Task goal: Copy every line below that has the word "HgSe" in it.
※ ※ ※
Computed values

Q: What does PBEsol give for ordered HgTe₀.₅Se₀.₅ (P-4m2)?
A: The energy of mixing from HgTe and HgSe in the F-43m structure is 10.74 meV/atom.

Task: estimate the rSCAN result for ordered HgTe₀.₇₅Se₀.₂₅ (P-43m) (remark: doubtful: it includes the strain energy of another functional's geometry).
Answer: energy of mixing from HgTe and HgSe in the F-43m structure 8.478 meV/atom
GGA-PBEsol gives rhombohedral Au2CuSn intermetallic (R3m) a lowest optical phonon at the zone centre (negative if imaginary) of 81.72 cm⁻¹.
※ ※ ※
Final answer:
A: The energy of mixing from HgTe and HgSe in the F-43m structure is 10.74 meV/atom.
Answer: energy of mixing from HgTe and HgSe in the F-43m structure 8.478 meV/atom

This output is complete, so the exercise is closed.